This RE challenge is quite challenging, and a bit of a step up from the other 3, rightly so, as it is classified as “Medium” difficulty on HTB. It involves code obfuscation, and anti-debugging techniques such as checking the debug flag and timing analysis.
Running the binary
When we execute the binary, we see that it simply prints two statements before exiting. When we run it a few times, sometimes nothing is printed out, and I have a rough speculation why later down the post.
Dynamic analysis with x64dbg
When we run it in x64dbg, we see that nothing is printed on the console as we would expect from running the binary. Upon observation, we see two TLS callbacks that occur before the program actually enters the actual main function.
This is our first glimpse of an anti-debugging technique. Here is a resources to read more about TLS How Malware Defends Itself Using TLS Callback Functions (sans.edu). In summary TLS, or Thread Local Storage, allows execution of certain code before entering the main function of the program. This allows malware to execute their instructions before the debugging even happens. To counter this, debuggers such as x64dbg have settings to stop the program even at TLS level, which is why we can see the two TLS Callbacks above. To get a another view of this, we load the program using IDA to observe the code.
Static Analysis with IDA
When we load the program in IDA and click on Exports, we see 3 segments of code, the 2 TLS code, and the main code.
When we look at the main function, it jumps to _mainCRTStartup_0, which is shown below
Here we see another anti-debugger technique, which is the line “mov eax large fs:30h”. What this does is to read information from the Process Environment Block (PEB) which contains a flag to indicate if the program is being debugged or not. We see that two pieces of information are being checked and read from the PEB. In the first code block, it reads EAX+2h, while in the 3rd block it reads EAX+68h. The code roughly reads like this:
- Get a pointer to the TEB (located at fs:18h)

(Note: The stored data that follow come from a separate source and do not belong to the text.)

| 283.3 | A | 0.0351 | 0.0752 | 2.11 | 2.10 | 0.12 | 6.7 | F 85% |
| 286.1 | A | 0.0326 | 0.446 | 4.59 | 4.66 | 0.41 | 14.6 | F 82% |
| 288.7 | A | 0.0318 | 0.120 | 2.27 | 2.02 | 0.19 | 6.2 | F 86% |
| 290.0 | A | 0.0342 | 0.384 | 4.23 | 2.90 | 0.37 | 8.9 | F 70% |
| 296.5 | A | 0.0001 | 0.168 | 1.18 | 2.02 | 0.75 | 6.0 | F 63% |
| 299.3 | A | 0.0249 | 0.186 | 2.42 | 2.43 | 0.30 | 7.1 | F 80% |
| 302.3 | A | 0.0073 | 0.0247 | 0.501 | 1.10 | 0.17 | 3.2 | F 65%, Mn 18% |
| 305.9 | A | 0.114 | 0.0900 | 5.76 | 3.54 | 0.05 | 10.0 | F 68% |
| 311.6 | A | 0.0073 | 0.208 | 1.79 | 1.98 | 0.54 | 5.5 | F 71% |
| 317.8 | A | 0.0170 | 0.0548 | 1.15 | 1.77 | 0.17 | 4.7 | F 75% |
| 320.7 | A | 0.0022 | 0.707 | 5.05 | 4.50 | 0.72 | 11.9 | F 81% |
| 323.7 | A | 0.0002 | 0.0954 | 0.677 | 0.857 | 0.73 | 2.2 | F 74% |
| 330.6 | A | 0.0017 | 0.176 | 1.31 | 1.35 | 0.68 | 3.4 | F 83% |
| 336.6 | A | 0.132 | 0.251 | 7.72 | 6.59 | 0.11 | 16.2 | F 75% |
| 338.6 | A | 0.0008 | 0.0055 | 0.0748 | 0.800 | 0.28 | 1.9 | F 78% |
| 341.1 | A | 0.0024 | 0.100 | 0.807 | 0.912 | 0.59 | 2.2 | F 68% |
| 343.1 | A | 0.0053 | 0.0861 | 0.840 | 0.836 | 0.44 | 2.0 | F 75% |
| 346.8 | A | 0.0013 | 0.102 | 0.770 | 0.931 | 0.66 | 2.2 | F 71% |
| 355.7 | A | 0.0289 | 0.145 | 2.32 | 2.26 | 0.23 | 5.1 | F 61%, Mn 19% |
| 364.9 | A | 0.150 | 0.395 | 9.52 | 9.67 | 0.14 | 21.1 | F 53%, Mn 25% |
| 373.6 | A | 0.0046 | 0.361 | 2.74 | 2.88 | 0.66 | 6.1 | F 64% |
| 376.2 | A | 0.0058 | 0.0698 | 0.748 | 0.910 | 0.39 | 1.9 | F 61%, Fe 33% |
| 384.6 | A | 0.0079 | 0.202 | 1.77 | 1.60 | 0.52 | 3.2 | F 72% |
| 387.6 | A | 0.0018 | 0.115 | 0.886 | 0.922 | 0.64 | 1.8 | F 76% |
| 394.5 | A | 0.0042 | 0.0747 | 0.710 | 0.862 | 0.46 | 1.7 | F 40%, Mn 33%, Ti 17%; stretches Mn–F |
| 396.7 | A | 0.0279 | 0.0619 | 1.69 | 1.69 | 0.12 | 3.3 | F 59%, Mn 23% |
| 398.9 | A | 0.0401 | 0.168 | 2.98 | 2.50 | 0.20 | 4.8 | F 56%, Mn 25% |
| 407.6 | A | 0.107 | 0.240 | 6.48 | 5.58 | 0.13 | 10.4 | F 83% |
| 411.8 | A | 0.0074 | 0.156 | 1.43 | 1.45 | 0.49 | 2.7 | F 87% |
| 412.7 | A | 0.0243 | 0.0920 | 1.74 | 1.69 | 0.19 | 3.1 | F 84% |
| 416.1 | A | 0.0011 | 0.335 | 2.40 | 2.40 | 0.72 | 4.3 | F 83%; stretches Mn–F and Ti–F |
| 426.3 | A | 0.0181 | 0.203 | 2.24 | 1.86 | 0.37 | 3.3 | F 85% |
| 429.5 | A | 0.0103 | 0.175 | 1.69 | 1.78 | 0.45 | 3.1 | F 77%, Zr 17% |
| 437.5 | A | 0.0032 | 0.0715 | 0.644 | 0.839 | 0.50 | 1.4 | F 93% |
| 445.9 | A | 0.0034 | 0.0434 | 0.455 | 0.540 | 0.40 | 0.9 | F 85% |
| 456.2 | A | 0.0092 | 0.0475 | 0.744 | 0.955 | 0.24 | 1.5 | F 92% |
| 464.8 | A | 0.183 | 0.302 | 10.4 | 9.18 | 0.10 | 14.3 | F 90% |
| 474.1 | A | 0.0248 | 0.492 | 4.56 | 4.84 | 0.48 | 7.3 | F 93% |
| 477.7 | A | 0.0012 | 0.284 | 2.04 | 3.39 | 0.72 | 5.1 | F 84% |
| 480.1 | A | 0.139 | 0.623 | 10.6 | 9.10 | 0.21 | 13.5 | F 93% |
| 487.3 | A | 0.0295 | 0.166 | 2.49 | 2.28 | 0.25 | 3.3 | F 87% |
| 492.8 | A | 0.0457 | 0.152 | 3.12 | 4.22 | 0.17 | 6.1 | F 88% |
| 497.4 | A | 0.0797 | 0.221 | 5.13 | 5.12 | 0.15 | 7.3 | F 89% |
| 501.7 | A | 0.0409 | 0.628 | 6.23 | 6.28 | 0.43 | 8.8 | F 87% |
| 506.3 | A | 0.0077 | 0.338 | 2.71 | 5.42 | 0.60 | 7.5 | F 88% |
| 507.5 | A | 0.149 | 0.412 | 9.57 | 7.35 | 0.15 | 10.1 | F 92% |
| 514.5 | A | 0.447 | 0.449 | 23.2 | 21.1 | 0.06 | 28.6 | F 93% |
| 516.8 | A | 0.109 | 1.39 | 14.7 | 13.5 | 0.40 | 18.2 | F 76%, Ti 20%; stretches Ti–F |
| 530.3 | A | 0.0523 | 0.280 | 4.32 | 4.90 | 0.24 | 6.4 | F 95% |
| 535.2 | A | 0.0237 | 1.12 | 8.88 | 18.7 | 0.61 | 24.0 | F 88% |
| 548.9 | A | 1.01 | 0.660 | 50.2 | 35.7 | 0.04 | 44.3 | F 80%, Mn 17%; stretches Mn–F |
| 561.0 | A | 1.62 | 0.651 | 77.3 | 36.6 | 0.03 | 44.2 | F 84%; stretches Mn–F |
| 578.9 | A | 0.0044 | 1.73 | 12.3 | 27.3 | 0.73 | 31.6 | F 90% |
| 593.4 | A | 0.874 | 1.10 | 47.1 | 49.1 | 0.08 | 55.0 | F 90% |
| 597.0 | A | 1.56 | 2.03 | 84.6 | 64.3 | 0.08 | 71.5 | F 92% |
| 598.7 | A | 0.164 | 2.61 | 25.7 | 32.5 | 0.44 | 36.0 | F 83% |
| 602.8 | A | 0.144 | 0.919 | 12.9 | 10.3 | 0.27 | 11.3 | F 66%, Ti 33%; stretches Ti–F |
| 605.0 | A | 0.0028 | 0.492 | 3.57 | 3.98 | 0.70 | 4.3 | F 70%, Ti 26%; stretches Ti–F |
| 613.4 | A | 0.0937 | 2.12 | 19.0 | 20.8 | 0.50 | 22.4 | F 95% |
| 615.6 | A | 0 | 1.39 | 9.70 | 8.63 | 0.75 | 9.2 | F 87% |
| 621.8 | A | 0.632 | 1.06 | 35.8 | 34.8 | 0.10 | 36.7 | F 85% |
| 637.6 | A | 0.243 | 0.0229 | 11.1 | 12.3 | 0.01 | 12.6 | F 94% |
| 640.5 | A | 0.504 | 0.117 | 23.5 | 19.5 | 0.02 | 19.8 | F 94% |
| 653.5 | A | 0.130 | 0.271 | 7.75 | 7.18 | 0.12 | 7.1 | F 86% |
| 661.0 | A | 0 | 0.224 | 1.57 | 3.61 | 0.75 | 3.5 | F 91%; stretches Ti–F and Mn–F |
| 672.9 | A | 0.0140 | 0.103 | 1.35 | 7.49 | 0.30 | 7.1 | F 83%, Sn 15% |
| 676.8 | A | 2.48 | 1.64 | 123 | 106 | 0.04 | 100.0 | F 85%; stretches Ti–F and Mn–F |
| 682.9 | A | 0.0118 | 0.0171 | 0.652 | 5.29 | 0.09 | 4.9 | F 84% |
| 704.1 | A | 0.0023 | 1.49 | 10.5 | 8.83 | 0.74 | 7.9 | F 73%, Mn 26%; stretches Mn–F |
| 714.5 | A | 0.135 | 0.215 | 7.56 | 7.30 | 0.09 | 6.4 | F 69%, Mn 30%; stretches Mn–F |
| 734.9 | A | 0.625 | 4.96 | 62.9 | 69.0 | 0.31 | 58.8 | F 71%, Mn 26%; stretches Mn–F |
| 750.6 | A | 0.108 | 0.285 | 6.85 | 4.07 | 0.14 | 3.4 | F 74%, Ti 25%; stretches Ti–F |
| 774.6 | A | 2.48 | 1.90 | 125 | 94.9 | 0.05 | 75.6 | F 68%, Ti 26%; stretches Ti–F |

The Raman tensors are static ones, which hold for a laser well below the crystal's electronic transitions. On its k-mesh, r²SCAN+rVV10+U gives a gap of 1.29 eV and a smallest direct gap of 1.30 eV. The HSE06 run for the field gives a gap of 1.90 eV on its own mesh. The laser's 2.33 eV is above every gap calculated here, so the crystal is likely to absorb the light and scatter it resonantly.

These gaps are only a guide to where absorption starts, since semilocal functionals tend to make gaps too small, a k-mesh can miss the band edges, and excitons are left out. The modes' frequencies and symmetries don't depend on the laser, but the strengths are those of scattering far from resonance, and a spectrum measured with this laser may have different ones.

A band gap doesn't give the energies of any transitions within the d shell of Fe and the d shell of Mn, which can lie below it. One near the laser's energy could change the lines' strengths.

The strongest Raman mode of ordering F1-1 (P1), at 677 cm⁻¹ (A). Its kinetic energy and motion: F 85%; stretches Ti–F and Mn–F. The arrows give the atoms' displacements, much enlarged and seen along two edges of the cell. Those under 15% of the largest are left out.

With each line a Lorentzian of 6 cm⁻¹, an assumed width, the spectrum's peaks are as follows, in % of the tallest.

| cm⁻¹ | Height |
| --- | --- |
| 40 | 41.5 |
| 53 | 10.0 |
| 62 | 13.9 |
| 76 | 8.2 |
| 83 | 5.8 |
| 90 | 9.5 |
| 107 | 14.2 |
| 117 | 10.9 |
| 122 | 11.2 |
| 131 | 19.8 |
| 147 | 10.8 |
| 157 | 11.9 |
| 164 | 11.7 |
| 178 | 15.3 |
| 191 | 16.3 |
| 204 | 22.3 |
| 214 | 16.6 |
| 223 | 16.0 |
| 232 | 25.5 |
| 249 | 36.5 |
| 264 | 19.0 |
| 272 | 25.5 |
| 276 | 28.6 |
| 286 | 25.3 |
| 299 | 14.5 |
| 306 | 13.9 |
| 311 | 10.0 |
| 320 | 14.9 |
| 337 | 16.9 |
| 356 | 7.2 |
| 365 | 18.5 |
| 374 | 8.6 |
| 385 | 5.4 |
| 398 | 8.2 |
| 408 | 11.3 |
| 427 | 5.3 |
| 437 | 2.7 |
| 446 | 2.2 |
| 465 | 13.4 |
| 480 | 16.8 |
| 487 | 8.2 |
| 507 | 21.3 |
| 515 | 36.2 |
| 535 | 24.1 |
| 549 | 39.4 |
| 561 | 39.3 |
| 579 | 31.1 |
| 597 | 100.0 |
| 614 | 31.9 |
| 622 | 35.7 |
| 640 | 24.2 |
| 654 | 9.7 |
| 661 | 8.1 |
| 677 | 82.4 |
| 704 | 8.6 |
| 714 | 7.5 |
| 735 | 47.1 |
| 750 | 5.6 |
| 775 | 59.8 |

The Stokes Raman spectrum of a powder of ordering F1-1 (P1), for a laser at 532 nm and 300 K, with resonance left out, with an assumed width of 6 cm⁻¹. The ticks mark every real line that symmetry allows.

#### Error bars

Strong modes were repeated from a mesh of 3×3×2, which returned:

| cm⁻¹ | Symmetry | Q | At +Q | At −Q |
| --- | --- | --- | --- | --- |
| 676.8 | A | 0.3427 | 2.490626 2.480834 2.529683 0.000565 0.002165 0.000889 | 2.518980 2.501534 2.539455 0.000025 0.002371 0.000797 |
| 578.9 | A | 0.2530 | 2.503523 2.487955 2.537887 0.001742 0.002485 0.001227 | 2.502916 2.493692 2.531271 -0.001188 0.002023 0.000490 |

For the mode at 677 cm⁻¹ (A), the tensor above, which is averaged over the symmetry, has a summed square of 8.518 Å⁴/amu. Times (8πQ/V)², with V = 707.16 Å³, that is 0.001263 for the change in ε∞. The repeat gives 0.001329, which differs by 6%, rounded up. For the mode at 579 cm⁻¹ (A), the tensor above, which is averaged over the symmetry, has a summed square of 1.17 Å⁴/amu. Times (8πQ/V)², with V = 707.16 Å³, that is 9.458e-05 for the change in ε∞. The repeat gives 9.573e-05, which differs by 2%, rounded up. The areas are uncertain by about as much.

The error bars are numerical, and rounded up. They leave out the functional's own error, which is usually the larger, and all effects of temperature.

### The polymorph's average

The Raman spectrum of each ordering that was calculated, with the share of the polymorph that it stands for at 300 K, and their mean, weighted by those shares alone. Real disorder would also widen the lines.

```
Our DFT code, HSE06 with spin, ε∞ of a frozen mode: 56 atoms (P1 at rest), 2×2×2 k-points, 500 eV, 172 s (median of 330 runs) on one NVIDIA GB200 GPU
Our DFT code, HSE06 with spin, ε∞ of a frozen mode, from a finer mesh: 56 atoms (P1 at rest), 3×3×2 k-points, 500 eV, 7.5 min (median of 4 runs) on one NVIDIA GB200 GPU
Our DFT code, HSE06 with spin, ε∞ of a frozen mode: 56 atoms (P1 at rest), 2×2×2 k-points, 500 eV, 3.0 min (median of 140 runs) on one NVIDIA GB200 GPU
Our DFT code, HSE06 with spin, ε∞ of a frozen mode, from a finer mesh: 56 atoms (P1 at rest), 3×3×2 k-points, 500 eV, 4.8 min (median of 4 runs) on one NVIDIA GB200 GPU
```

### Limits

The polarisability is the static one. Widths are assumed, and overtones and longitudinal lines are left out.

- Get a pointer to the PEB (located at TEB+30h)
- Check the BeingDebugged flag (located at PEB+2)
- Check the NtGlobalFlag (located at PEB + 68)
To circumvent this, we can install a plugin that sets anti-debugging flags for us: https://github.com/x64dbg/ScyllaHide. This will set the value of BeingDebugged and NtGlobalFlag to 0, hence bypassing these anti-debugging techniques.
After defeating the first two anti-debugging techniques, we come across one final technique, which is a timing analysis logic. “rdtsc” reads the current time, and stores it in EAX before moving it to EBX. It then performs a few operations before calling “rdtsc” again. It then compare the new time read vs the previous timing taken, and checks if the difference between the two are greater than 0x3E8, or in 1000ms, (or 1 second) in decimal. Usually when stepping through a program, it takes longer than 1000ms to animate through all those steps, therefore it would be greater than 1 second, and jump to the fail branch.
We can overcome this by changing the value of EAX to 0 during the comparison stage.
The fail branch is on the right if the analysis took more than 1 second, which weirdly states that the sp-analysis has failed. I’m guessing this terminates the program because some invalid value is placed in the ESP. I theorize that this also causes the program to fail periodically when running it normally through the command line, as the VM only has limited CPU resources, its possible that some runs took more than 1 second to execute, hence failing to print the statements.
Looking at the left side when we bypass the previous anti-debugging technique, it NOP-sleds into a XOR loop with the value 0x5C. We now pivot back to x64dbg to look at the same piece of code
Static Analysis with x64dbg
The code above is exactly the same as what we saw in IDA, albeit not as fancy. It starts with checking the PEB for the BeingDebugged flag and NtGlobalFlag, followed by the timing analysis, and finally the NOP sled to the XOR loop.
If we look at the XOR loop, it starts from 0x401620, and XORs the value until the address 0x401791. We add a break point to after the XOR loops has finished to observe what has changed to that address space.
Looking the difference between the two, its clear that the code was obfuscated before, and now de-obfuscated after being XOR-ed by 0x5C. Although not shown here, it also explains why we could not find any strings that was printed on the command line before the XOR loop happened.
Observing de-obfuscated the code, we see that it does a timing analysis again, and checks if the time elapsed is more than 1 second. We can easily circumvent this by changing the value of EAX to 0.
After we have bypassed the final anti-debugging hurdle, this piece of code is ran:
It’s another XOR loop, that XORs the value in EAX with the value 0x4B, and stores the result in the EDI register by calling stosb STOS/STOSB/STOSW/STOSD–Store String (jaist.ac.jp). Again we put a breakpoint at the end of the program, and allow the loop to complete it execution, before looking at the string residing at the address pointed to by EDI. We right click EDI and follow dump to see the flag!
Learning about the anti-debugging techniques such as TLS Callbacks, PEB checks, and timing analysis was interesting, but I never figured out what the TLS was actually doing, and it seems like we could let it execute with no side effects. I’m guessing the PEB check and timing analysis could be placed in the TLS, and the program would not execute at all as it exits before even going to the main function.